These data are then indexed to facilitate the data analysis. Here our use case differs from normal Cassandra use cases where the queries are known in advance and we start from query and build our Cassandra data model. Since what we are building is a generic data analytic framework we don’t know what queries users want to perform on their stored data in Cassandra. But then we thought if we can build set of indexes up front according the queries to be done it would solve our dilemma. So we decided to give users the ability to define what indexes to be built using an XML configuration which is roughly as follows.

<index name="serverByTime">
   <part name="server"/>
   <part name="time"/>
</index>

Here we are building a composite index which can serve queries such as “Give me the events that came from server ‘esb12′ during the time period ’08:00’ to ’09:00′”. The indexing happens as described below.

Figure 2 : Indexing Model

1. Read an event from primary column family. (Basically a row from primary column family)

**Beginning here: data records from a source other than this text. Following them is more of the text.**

First-principles data

1. ordered La4AlSbSe1.5S0.5 (C2/m): HSE12s (remark: doubtful: it includes the strain energy of another functional's geometry) La4AlSbSe2–La4AlSbS2 mixing energy (P2/m endmembers as reference) 1.178 meV atom⁻¹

Calculated properties

| Formula | Case | Method | Remark | Ionization energy [eV] |
|---|---|---|---|---|
| MoSeTe | 2D form, parallel bilayer, Se-on-Te stacking | PBE+D3(BJ) | doubtful | 4.2 |
| InGaSSe | sheet | LDA | doubtful | 5.9 |
| CrPCl | sheet, two layers, turned 180°, P over Cr | r2SCAN+rVV10 | doubtful | 6.8 |
| MoS2 | sheet, two layers, parallel, S over S | rSCAN | - | 5.9 |
| zirconium sulfide (ZrS$_2$) | 2D form, parallel-stacked bilayer with S directly above non-interfacial S | r2SCAN | - | 6.7 |
| SnSSe | 2D form | revPBE+D3 | doubtful | 6.5 |
| MoSe2 | sheet | LDA | - | 5.6 |
| ordered InSe$_{0.5}$S$_{0.5}$ | 2D form, bilayer, one layer rotated by 180°, Se directly above In | HSE06 | doubtful | 6.5 |
| BiSbTe$_3$ | 2D form | PBE+D3(BJ) | doubtful | 5.1 |
| indium telluride (InTe) | 2D form, parallel-stacked bilayer with Te in the hollow position | HSE06 | doubtful | 5.3 |
| InS | sheet | vdW-DF-cx | - | 6.3 |
| gallium sulfide (GaS) | 2D form, parallel bilayer, S-on-Ga stacking | vdW-DF-cx | - | 6.1 |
| Formula | Space group | System | Functional | Result |
|---|---|---|---|---|
| hexagonal GaV2C (10-10) surface | P6_3/mmc | film 12.6 angstroms in thickness | r²SCAN | mean NN distance 2.153 Å; height difference between the highest and lowest nuclei in the film 11.66 Å; minimum atomic pair distance r_min 1.942 Å |
| trigonal MoTaN2 (11-20) surface | P-3m1 | film 8.6 angstroms in thickness | GGA-PBEsol | mean NN distance 2.100 Å; height difference between the highest and lowest nuclei in the film 6.939 Å; minimum atomic pair distance r_min 2.027 Å |
| monoclinic Pd3Pt4Fe2 (100) surface | C2/m | film 8.2 angstroms in thickness | GGA-PBEsol | mean NN distance 2.593 Å; height difference between the highest and lowest nuclei in the film 6.811 Å; minimum atomic pair distance r_min 2.511 Å |
| monoclinic Sn3Co2Y3 (010) surface | C2/m | film 6.5 angstroms in thickness | r²SCAN | mean NN distance 2.661 Å; height difference between the highest and lowest nuclei in the film 4.476 Å; minimum atomic pair distance r_min 2.421 Å |
| tetragonal HgBeS2 (110) surface | I-42d | film 3.8 angstroms in thickness | HSE | mean NN distance 2.122 Å; height difference between the highest and lowest nuclei in the film 2.722 Å; minimum atomic pair distance r_min 2.006 Å |
| orthorhombic In2Au3Sb (010) surface | Cmcm | film 3.7 angstroms in thickness | r²SCAN | mean NN distance 2.715 Å; height difference between the highest and lowest nuclei in the film 2.183 Å; minimum atomic pair distance r_min 2.708 Å |
| orthorhombic Al5Ni2La (010) surface | Immm | film 17.5 angstroms in thickness | r²SCAN | mean NN distance 2.466 Å; height difference between the highest and lowest nuclei in the film 16.51 Å; minimum atomic pair distance r_min 2.267 Å |
| cubic Cr2WV (110) surface | Fm-3m | film 8.3 angstroms in thickness | r²SCAN | mean NN distance 2.494 Å; height difference between the highest and lowest nuclei in the film 6.186 Å; minimum atomic pair distance r_min 2.479 Å |
| hexagonal Hf3O (11-20) surface | P6_322 | film 11.0 angstroms in thickness | r²SCAN | mean NN distance 2.217 Å; height difference between the highest and lowest nuclei in the film 9.787 Å; minimum atomic pair distance r_min 2.108 Å |
| rhombohedral AgGaTe2 (silver gallium ditelluride) | R3m | (11-20) face, film 11.1 angstroms in thickness | r²SCAN | mean NN distance 2.617 Å; height difference between the highest and lowest nuclei in the film 10.23 Å; minimum atomic pair distance r_min 2.508 Å |
| β-tellurium(I) iodide | C2/m | 2D sheet, 1L | r2SCAN+D3(BJ) | mean NN distance 2.902 Å; distance between the outermost atomic planes 5.994 Å; a-axis length 4.202 Å; b-axis lattice constant 18.83 Å |
| ZrCoGe | P4/nmm | (100) surface, 9.5 Å film | r²SCAN | mean NN distance 2.444 Å; height difference between the highest and lowest nuclei in the film 7.975 Å; minimum atomic pair distance r_min 2.310 Å |
| orthorhombic Ti2BN (001) surface | Cmcm | film 4.5 angstroms in thickness | r²SCAN | mean NN distance 1.935 Å; height difference between the highest and lowest nuclei in the film 3.177 Å; minimum atomic pair distance r_min 1.745 Å |
| tetragonal Sc4AsS3 (100) surface | I4/mmm | film 7.8 angstroms in thickness | r²SCAN | mean NN distance 2.553 Å; height difference between the highest and lowest nuclei in the film 5.782 Å; minimum atomic pair distance r_min 2.455 Å |
| HfTe4 | P4/mcc | (110) surface, 9.2 Å film | r²SCAN | mean NN distance 2.807 Å; height difference between the highest and lowest nuclei in the film 8.736 Å; minimum atomic pair distance r_min 2.740 Å |
| Zr2CSi | Pmn21 | (100) surface, 9.6 Å film | GGA-PBEsol | mean NN distance 2.207 Å; height difference between the highest and lowest nuclei in the film 8.040 Å; minimum atomic pair distance r_min 1.964 Å |
| rhombohedral AlZnBa2 (11-20) surface | R3m | film 6.7 angstroms in thickness | r²SCAN | mean NN distance 2.969 Å; height difference between the highest and lowest nuclei in the film 4.887 Å; minimum atomic pair distance r_min 2.495 Å |
| hexagonal Hf6Si2P (10-10) surface | P-62m | film 18.6 angstroms in thickness | r²SCAN | mean NN distance 2.701 Å; height difference between the highest and lowest nuclei in the film 17.13 Å; minimum atomic pair distance r_min 2.600 Å |
| UCoSn | P-62m | (10-10) surface, 12.0 Å film | GGA-PBEsol | mean NN distance 2.625 Å; height difference between the highest and lowest nuclei in the film 10.40 Å; minimum atomic pair distance r_min 2.550 Å |
| NiTi | P21/m | (100) surface, 5.6 Å film | GGA-PBEsol | mean NN distance 2.436 Å; height difference between the highest and lowest nuclei in the film 4.442 Å; minimum atomic pair distance r_min 2.426 Å |
| rhombohedral Ga3Ni4Mg (10-10) surface | R-3m | film 5.9 angstroms in thickness | r²SCAN | mean NN distance 2.396 Å; height difference between the highest and lowest nuclei in the film 5.378 Å; minimum atomic pair distance r_min 2.250 Å |
| trigonal NiLaO6I (11-20) surface | P312 | film 10.4 angstroms in thickness | HSE | mean NN distance 1.891 Å; height difference between the highest and lowest nuclei in the film 9.310 Å; minimum atomic pair distance r_min 1.789 Å |
| Li2BrI | I-42d | (110) surface, 6.4 Å film | HSE | mean NN distance 2.508 Å; height difference between the highest and lowest nuclei in the film 4.768 Å; minimum atomic pair distance r_min 2.418 Å |
| monoclinic Zn2SiF8 (010) surface | C2/m | film 9.7 angstroms in thickness | HSE | mean NN distance 1.779 Å; height difference between the highest and lowest nuclei in the film 8.773 Å; minimum atomic pair distance r_min 1.612 Å |
| monoclinic Zr3C2O (010) surface | C2/m | film 9.8 angstroms in thickness | r²SCAN | mean NN distance 2.237 Å; height difference between the highest and lowest nuclei in the film 8.214 Å; minimum atomic pair distance r_min 2.193 Å |
| monoclinic Ni8PtCo2 (100) surface | C2/m | film 12.3 angstroms in thickness | GGA-PBEsol | mean NN distance 2.396 Å; height difference between the highest and lowest nuclei in the film 11.40 Å; minimum atomic pair distance r_min 2.314 Å |
| LaRhNP | P4/nmm | (100) surface, 3.9 Å film | r²SCAN | mean NN distance 2.017 Å; height difference between the highest and lowest nuclei in the film 2.076 Å; minimum atomic pair distance r_min 1.734 Å |
| rhombohedral AlPdSr2 (11-20) surface | R3m | film 17.4 angstroms in thickness | r²SCAN | mean NN distance 2.860 Å; height difference between the highest and lowest nuclei in the film 15.37 Å; minimum atomic pair distance r_min 2.412 Å |
| orthorhombic PdCrAs (010) surface | Pnma | film 5.7 angstroms in thickness | r²SCAN | mean NN distance 2.504 Å; height difference between the highest and lowest nuclei in the film 4.100 Å; minimum atomic pair distance r_min 2.443 Å |
| L10 PtV (101) surface | - | film 19.8 angstroms in thickness | r²SCAN | mean NN distance 2.652 Å; height difference between the highest and lowest nuclei in the film 17.62 Å; minimum atomic pair distance r_min 2.608 Å |
| tetragonal Bi2RhCa (100) surface | P4/nmm | film 6.8 angstroms in thickness | r²SCAN | mean NN distance 2.892 Å; height difference between the highest and lowest nuclei in the film 4.851 Å; minimum atomic pair distance r_min 2.641 Å |
| rhombohedral Ti4C3Bi (11-20) surface | R-3m | film 6.3 angstroms in thickness | r²SCAN | mean NN distance 2.138 Å; height difference between the highest and lowest nuclei in the film 5.708 Å; minimum atomic pair distance r_min 1.946 Å |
Computed values

crystal; space group; method; result
YNbAsO; P4/nmm; r²SCAN; "number of electrons in occupied 4d states per Y atom 1.4; Y 4d-band center vs. E_F (occupied states) -4.12 eV; number of electrons in occupied 4d states per Nb atom 4.3; Nb 4d-band center vs. E_F (occupied states) -1.95 eV; number of electrons in occupied 4s states per As atom 1.6; As 4s-band center vs. E_F (occupied states) -10.94 eV"
Ni1 Sn1; No. 55; r²SCAN; "number of electrons in occupied 3d states per Ni atom 9.0; Ni 3d-band center vs. E_F (occupied states) -2.12 eV; number of electrons in occupied 5s states per Sn atom 1.5; Sn 5s-band center vs. E_F (occupied states) -8.01 eV; number of electrons in occupied 5p states per Sn atom 2.8; Sn 5p-band center vs. E_F (occupied states) -4.02 eV"
Mg4PdAg3; P4/mmm; r²SCAN; "number of electrons in occupied 4d states per Pd atom 9.7; Pd 4d-band center vs. E_F (occupied states) -3.11 eV; number of electrons in occupied 4d states per Ag atom 9.9; Ag 4d-band center vs. E_F (occupied states) -5.38 eV"
Ir1 O1 Sb1 Y1; No. 129; r²SCAN; "number of electrons in occupied 5p states per Sb atom 3.4; Sb 5p-band center vs. E_F (occupied states) -4.51 eV; number of electrons in occupied 2p states per O atom 4.9; O 2p-band center vs. E_F (occupied states) -5.31 eV"
La4PtSn8; Pmm2; r²SCAN; "number of electrons in occupied 5s states per Sn atom 1.4; Sn 5s-band center vs. E_F (occupied states) -7.05 eV; number of electrons in occupied 5p states per Sn atom 2.6; Sn 5p-band center vs. E_F (occupied states) -2.19 eV"
Cl6 Ga2 Hg1 Rb2; No. 2; r2SCAN+rVV10; "number of electrons in occupied 4p states per Ga atom 1.6; number of electrons in occupied 3p states per Cl atom 5.5; centroid of the occupied Cl 3p PDOS (E_VBM = 0) -2.60 eV"
Ho1 K3 O7 Si2; No. 193; r²SCAN; "number of electrons in occupied 2p states per O atom 5.2; centroid of the occupied O 2p PDOS (E_VBM = 0) -2.13 eV"
Ga1 Pt6 Zn1; No. 123; r²SCAN; "number of electrons in occupied 5d states per Pt atom 9.0; Pt 5d-band center vs. E_F (occupied states) -3.38 eV; number of electrons in occupied 3d states per Zn atom 10; Zn 3d-band center vs. E_F (occupied states) -7.02 eV; number of electrons in occupied 4s states per Ga atom 1.3; Ga 4s-band center vs. E_F (occupied states) -6.78 eV"
Cu3 In1 S4; No. 31; r²SCAN; "number of electrons in occupied 3d states per Cu atom 9.6; Cu 3d-band center vs. E_F (occupied states) -2.33 eV; number of electrons in occupied 5s states per In atom 1.0; In 5s-band center vs. E_F (occupied states) -6.68 eV; number of electrons in occupied 5p states per In atom 1.5; number of electrons in occupied 3p states per S atom 4.8"
La3Ni2Rh2Ge4; Immm; r²SCAN; "number of electrons in occupied 4d states per Rh atom 8.4; Rh 4d-band center vs. E_F (occupied states) -2.35 eV; number of electrons in occupied 4s states per Ge atom 1.4; Ge 4s-band center vs. E_F (occupied states) -8.92 eV; number of electrons in occupied 4p states per Ge atom 2.9; Ge 4p-band center vs. E_F (occupied states) -2.97 eV"
O4 Pd1 Rh1; No. 14; r²SCAN; "number of electrons in occupied 4d states per Pd atom 7.9; Pd 4d-band center vs. E_F (occupied states) -4.54 eV; number of electrons in occupied 4d states per Rh atom 6.9; Rh 4d-band center vs. E_F (occupied states) -3.71 eV; number of electrons in occupied 2p states per O atom 4.8; O 2p-band center vs. E_F (occupied states) -4.32 eV"
Au2 Bi1 Ga1; No. 12; r²SCAN; "number of electrons in occupied 5d states per Au atom 9.6; Au 5d-band center vs. E_F (occupied states) -4.84 eV; number of electrons in occupied 4s states per Ga atom 1.5; Ga 4s-band center vs. E_F (occupied states) -6.25 eV; number of electrons in occupied 4p states per Ga atom 2.1; Ga 4p-band center vs. E_F (occupied states) -3.98 eV"
Ge3 Y5; No. 193; r²SCAN; "number of electrons in occupied 4d states per Y atom 2.0; Y 4d-band center vs. E_F (occupied states) -1.88 eV; number of electrons in occupied 4s states per Ge atom 1.4; Ge 4s-band center vs. E_F (occupied states) -8.41 eV; number of electrons in occupied 4p states per Ge atom 3.2; Ge 4p-band center vs. E_F (occupied states) -2.19 eV"
Au3 Sn1 Sr1; No. 107; r²SCAN; "number of electrons in occupied 5d states per Au atom 9.8; Au 5d-band center vs. E_F (occupied states) -4.59 eV; number of electrons in occupied 5s states per Sn atom 1.6; Sn 5s-band center vs. E_F (occupied states) -7.73 eV; number of electrons in occupied 5p states per Sn atom 3.3; Sn 5p-band center vs. E_F (occupied states) -3.17 eV"
F7 I1 Xe1; No. 87; r2SCAN+rVV10; "number of electrons in occupied 5p states per Xe atom 4.6; centroid of the occupied Xe 5p PDOS (E_VBM = 0) -1.95 eV; number of electrons in occupied 5p states per I atom 1.8; centroid of the occupied I 5p PDOS (E_VBM = 0) -5.67 eV; number of electrons in occupied 2p states per F atom 5.4; centroid of the occupied F 2p PDOS (E_VBM = 0) -2.78 eV"
Bi2 Hf6 Ni1; No. 189; r²SCAN; "number of electrons in occupied 5d states per Hf atom 3.1; Hf 5d-band center vs. E_F (occupied states) -1.92 eV; number of electrons in occupied 3d states per Ni atom 8.7; Ni 3d-band center vs. E_F (occupied states) -2.70 eV; number of electrons in occupied 6s states per Bi atom 1.5; Bi 6s-band center vs. E_F (occupied states) -12.12 eV"
Cs1 I6 Pb1 Sc1; No. 149; r2SCAN+rVV10; "number of electrons in occupied 5p states per Cs atom 6.0; centroid of the occupied Cs 5p PDOS (E_VBM = 0) -7.42 eV; number of electrons in occupied 6s states per Pb atom 2.0; centroid of the occupied Pb 6s PDOS (E_VBM = 0) -6.61 eV; number of electrons in occupied 6p states per Pb atom 1.6; number of electrons in occupied 3d states per Sc atom 1.6"
C7H8AgN3O4; No. 2; r2SCAN+rVV10; "number of electrons in occupied 2p states per N atom 3.4; centroid of the occupied N 2p PDOS (E_VBM = 0) -6.52 eV; number of electrons in occupied 1s states per H atom 0.5; centroid of the occupied H 1s PDOS (E_VBM = 0) -7.19 eV"
thulium nickelate perovskite; No. 14; r2SCAN+U; "number of electrons in occupied 5d states per Tm atom 1.2; centroid of the occupied Tm 5d PDOS (E_VBM = 0) -3.63 eV; number of electrons in occupied 3d states per Ni atom 8.1; centroid of the occupied Ni 3d PDOS (E_VBM = 0) -3.69 eV; number of electrons in occupied 2p states per O atom 5.0; centroid of the occupied O 2p PDOS (E_VBM = 0) -3.03 eV"
As1 Pd5 Sn1; No. 123; r²SCAN; "number of electrons in occupied 4d states per Pd atom 9.3; Pd 4d-band center vs. E_F (occupied states) -3.39 eV; number of electrons in occupied 5s states per Sn atom 1.4; Sn 5s-band center vs. E_F (occupied states) -8.21 eV; number of electrons in occupied 5p states per Sn atom 2.5; Sn 5p-band center vs. E_F (occupied states) -4.35 eV"
Ba2 S5 Zn1 Zr1; No. 36; r2SCAN+rVV10; "number of electrons in occupied 5p states per Ba atom 6.0; centroid of the occupied Ba 5p PDOS (E_VBM = 0) -11.83 eV; number of electrons in occupied 3d states per Zn atom 10; centroid of the occupied Zn 3d PDOS (E_VBM = 0) -5.96 eV; number of electrons in occupied 4d states per Zr atom 2.6; number of electrons in occupied 3p states per S atom 5.1"
Np1 S6 Tl2 U1; No. 14; r2SCAN+rVV10; "number of electrons in occupied 6d states per Np atom 2.3; number of electrons in occupied 5f states per Np atom 3.9; centroid of the occupied Np 5f PDOS (E_VBM = 0) -1.07 eV; number of electrons in occupied 3p states per S atom 4.3; centroid of the occupied S 3p PDOS (E_VBM = 0) -2.20 eV"
B2 Ga1 Ru5 Ta2; No. 127; r²SCAN; "number of electrons in occupied 4p states per Ga atom 2.2; Ga 4p-band center vs. E_F (occupied states) -3.64 eV; number of electrons in occupied 2p states per B atom 2.4; B 2p-band center vs. E_F (occupied states) -4.59 eV"
Mn1 Ni5 Zn4; No. 123; r²SCAN; "number of electrons in occupied 3d states per Mn atom 5.7; Mn 3d-band center vs. E_F (occupied states) -2.86 eV; number of electrons in occupied 3d states per Ni atom 9.0; Ni 3d-band center vs. E_F (occupied states) -2.06 eV; number of electrons in occupied 3d states per Zn atom 10; Zn 3d-band center vs. E_F (occupied states) -7.46 eV"
S2 Se4 Ta1 W2; No. 160; r2SCAN+rVV10; "number of electrons in occupied 5d states per Ta atom 3.8; number of electrons in occupied 5d states per W atom 5.0; W 5d-band center vs. E_F (occupied states) -2.97 eV; number of electrons in occupied 4p states per Se atom 4.2; Se 4p-band center vs. E_F (occupied states) -3.51 eV; number of electrons in occupied 3p states per S atom 4.4"
Bi1 La1 Y1; No. 139; r2SCAN+rVV10; "number of electrons in occupied 6s states per Bi atom 1.6; Bi 6s-band center vs. E_F (occupied states) -11.25 eV; number of electrons in occupied 6p states per Bi atom 3.7; Bi 6p-band center vs. E_F (occupied states) -2.85 eV"
Br7 Cs3 Hg2; No. 65; r2SCAN+rVV10; "number of electrons in occupied 5p states per Cs atom 6.0; centroid of the occupied Cs 5p PDOS (E_VBM = 0) -7.42 eV; number of electrons in occupied 5d states per Hg atom 10; centroid of the occupied Hg 5d PDOS (E_VBM = 0) -6.06 eV; number of electrons in occupied 4p states per Br atom 5.6; centroid of the occupied Br 4p PDOS (E_VBM = 0) -1.71 eV"
C14H14N2NiO5S2; P-1; r2SCAN+rVV10; "number of electrons in occupied 2p states per C atom 2.6; centroid of the occupied C 2p PDOS (E_VBM = 0) -5.69 eV; number of electrons in occupied 2p states per O atom 4.8; centroid of the occupied O 2p PDOS (E_VBM = 0) -4.17 eV; number of electrons in occupied 3p states per S atom 3.8; centroid of the occupied S 3p PDOS (E_VBM = 0) -3.16 eV"
Cr1 Ru4 Sc3; No. 123; r²SCAN; "number of electrons in occupied 3d states per Sc atom 1.8; Sc 3d-band center vs. E_F (occupied states) -1.94 eV; number of electrons in occupied 3d states per Cr atom 4.9; Cr 3d-band center vs. E_F (occupied states) -2.15 eV; number of electrons in occupied 4d states per Ru atom 7.5; Ru 4d-band center vs. E_F (occupied states) -2.00 eV"
H2 Ni3 O10 Ra1 V2; No. 166; r2SCAN+U; "number of electrons in occupied 3d states per Ni atom 8.2; centroid of the occupied Ni 3d PDOS (E_VBM = 0) -2.65 eV; number of electrons in occupied 3d states per V atom 2.9; centroid of the occupied V 3d PDOS (E_VBM = 0) -3.78 eV; number of electrons in occupied 2p states per O atom 5.0; centroid of the occupied O 2p PDOS (E_VBM = 0) -3.12 eV"
B1 Hf2 In1; No. 166; r²SCAN; "number of electrons in occupied 2p states per B atom 2.6; B 2p-band center vs. E_F (occupied states) -1.90 eV"
Na6Po2O; P-3m1; r²SCAN; "number of electrons in occupied 6p states per Po atom 5.2; centroid of the occupied Po 6p PDOS (E_VBM = 0) -1.13 eV; number of electrons in occupied 2p states per O atom 5.4; centroid of the occupied O 2p PDOS (E_VBM = 0) -1.01 eV"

2. If event contain server and time keys get the corresponding values of these keys and concatenate them to create row key of index column family (In this case serverByTime).

3. Create index column family if not present. Add a new row having created row key if not already existing in the index column family and add column containing event id to it.

4. Add newly created row key as a column in the index row of index column family.

So as can be seen we are using a column family per index. Cassandra doesn’t sort rows on row keys if you are using RandomPartitioner which is the recommended partitioner for better performance. But columns within rows are always sorted using column key. We use this property to store index so that it can be queried using range queries. Each column family has a special row called “index row” which stores all the row keys of the column family.  When it is required to query the index, a range query on this row is done first to fetch the required row keys. Let’s say that we wanted to do a query to fetch “all the events from servers esb12 to esb15 during the time periods “08:00 to 09:00”. Let’s see how this is done using our indexing model.

1. Get the range values for required sub indexes. In this case “esb12” to “esb15” for server and “08:00” to “09:00” for time.

2. Create the range first and last values by concatenating values of sub indexes. The range first value would be “esb12—08:00” and the range last would be “esb15—09:00”. Here ‘—‘ is the constant delimiter we are using during the concatenation of row key parts.

3. Do the range query on index row and get the row keys in the range.

4. Fetch each row to using row key to get the result. Actually what we are getting here is set of event ids. To get actual event details another look up in primary column family using the event id is required.

Here using this model we are able to do range queries on multiple indexes using this method. One advantage of this over native secondary index facility present from version 0.8 onward is that the first index query isn’t restricted to an equality operation (e.g. server equals ‘esb12’ etc.). But the order of sub indexes making up of composite index (e.g: row key part order. In this case server—time) determines the types of queries which can be made. For instance we cannot query just using time. For that we would need to create another composite index starting with time as the first sub index.

We also had the requirement of fetching rows in batches from column families with each row being fetched exactly once to be processed. We achieved this using another special row having all the row insertion times to order rows according to the time of storage and then fetching rows in batches by doing range queries on this time stamp row with batch size limit.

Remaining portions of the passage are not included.